DOCUMENT SEGMENT:
This applies to connected apps in every edition, across Lightning Experience and Salesforce Classic. It is already blocked by default in newly created orgs, which is Salesforce's signal that the flow is on the way out. Existing orgs keep working until their Winter '27 upgrade lands.

Finding the integrations that will break

You cannot migrate what you have not found, and the integrations using this flow are exactly the ones nobody remembers. Three places show you the truth.

Setup, Release Updates. Open Setup and go to Release Updates. Find the username-password flow retirement update. Salesforce often attaches an assessment to a Release Update that lists affected connected apps or gives you a way to see recent usage. Start here, because it is Salesforce's own view of your exposure and it tells you the enforcement date for your org.

Login History. In Setup, open Login History. Add or sort by the Application and Login Type columns and look for OAuth token-request logins tied to your integration users. Logins that came through the username-password flow show up as OAuth logins from the connected app rather than interactive UI logins. Export the last few weeks to a spreadsheet and group by application and user; each distinct integration user plus connected app pairing is one thing to migrate.

Connected Apps OAuth Usage. In Setup, open Connected Apps OAuth Usage. This lists the connected apps actually being used for OAuth in your org, with the user count behind each. It is the shortlist of apps to inspect, because an app with no OAuth usage is not your problem and an app with active usage from an integration user is.

Between these three, you can build a list of every integration, which connected app and user it uses, and therefore which ones need new auth. If you run the sf-audit plugin, it inventories your connected apps, their OAuth scopes, and your integration and service accounts in one command, which is a fast way to cross-check the list you build by hand. We cover it in Catch Salesforce Security Gaps in One Command.

DIRECTIONS:
Check these three statements against the text on the username-password flow retirement. For each, give yes or no depending on whether it agrees with the text, and quote the words that decide it.
1. The flow is still allowed by default in newly created orgs.
2. Connected Apps OAuth Usage shows the user count behind each connected app.
3. The text advises starting with Login History.

DATASET ENTRIES:
Relaxed structures: amorphous SiO2/HfO2 with an oxide layer of 75% Cs and 25% P

Each slab has the added oxide between SiO2 below and HfO2 above. Learned potentials melted, quenched and relaxed it. DFT then relaxed only its middle, for up to 12 steps.

A slab (Cs6Hf24O104P2Si24), relaxed in r2SCAN:
160
Lattice="10.5 0 0 0 10.5 0 0 0 31" pbc="T T F"
O 4.485 0.013 5.03
O 4.401 7.62 5.092
O 4.502 2.638 5.576
Si 3.951 9.093 5.628
O 2.312 8.982 5.67
O 3.802 5.15 5.772
Si 5.057 1.201 6.027
O 6.688 1.162 6.192
O 2.048 3.235 6.404
Si 3.596 3.694 6.42
Si 4.222 6.594 6.373
O 0.42 6.954 6.807
Si 1.615 8.083 6.879
O 10.227 4.294 7.029
O 8.996 0.065 7.079
O 5.656 6.439 7.115
O 4.698 9.013 7.092
O 8.428 6.353 7.305
O 2.917 7.122 7.288
Si 7.608 0.792 7.508
O 4.47 0.941 7.544
Si 0.862 3.185 7.504
Si 9.959 5.845 7.546
O 0.477 1.61 7.687
O 0.916 9.347 7.68
Si 10.395 0.1 7.941
O 4.059 3.789 7.968
Si 6.963 6.134 8.008
Si 5.059 10.08 8.24
O 6.933 4.547 8.298
O 8.03 2.126 8.379
O 6.671 10.283 8.407
O 1.39 3.783 8.931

WRITTEN ANSWER:
1. No: "It is already blocked by default in newly created orgs"
2. Yes: "This lists the connected apps actually being used for OAuth in your org, with the user count behind each."
3. No: "Setup, Release Updates. Open Setup and go to Release Updates. Find the username-password flow retirement update. Salesforce often attaches an assessment to a Release Update that lists affected connected apps or gives you a way to see recent usage. Start here"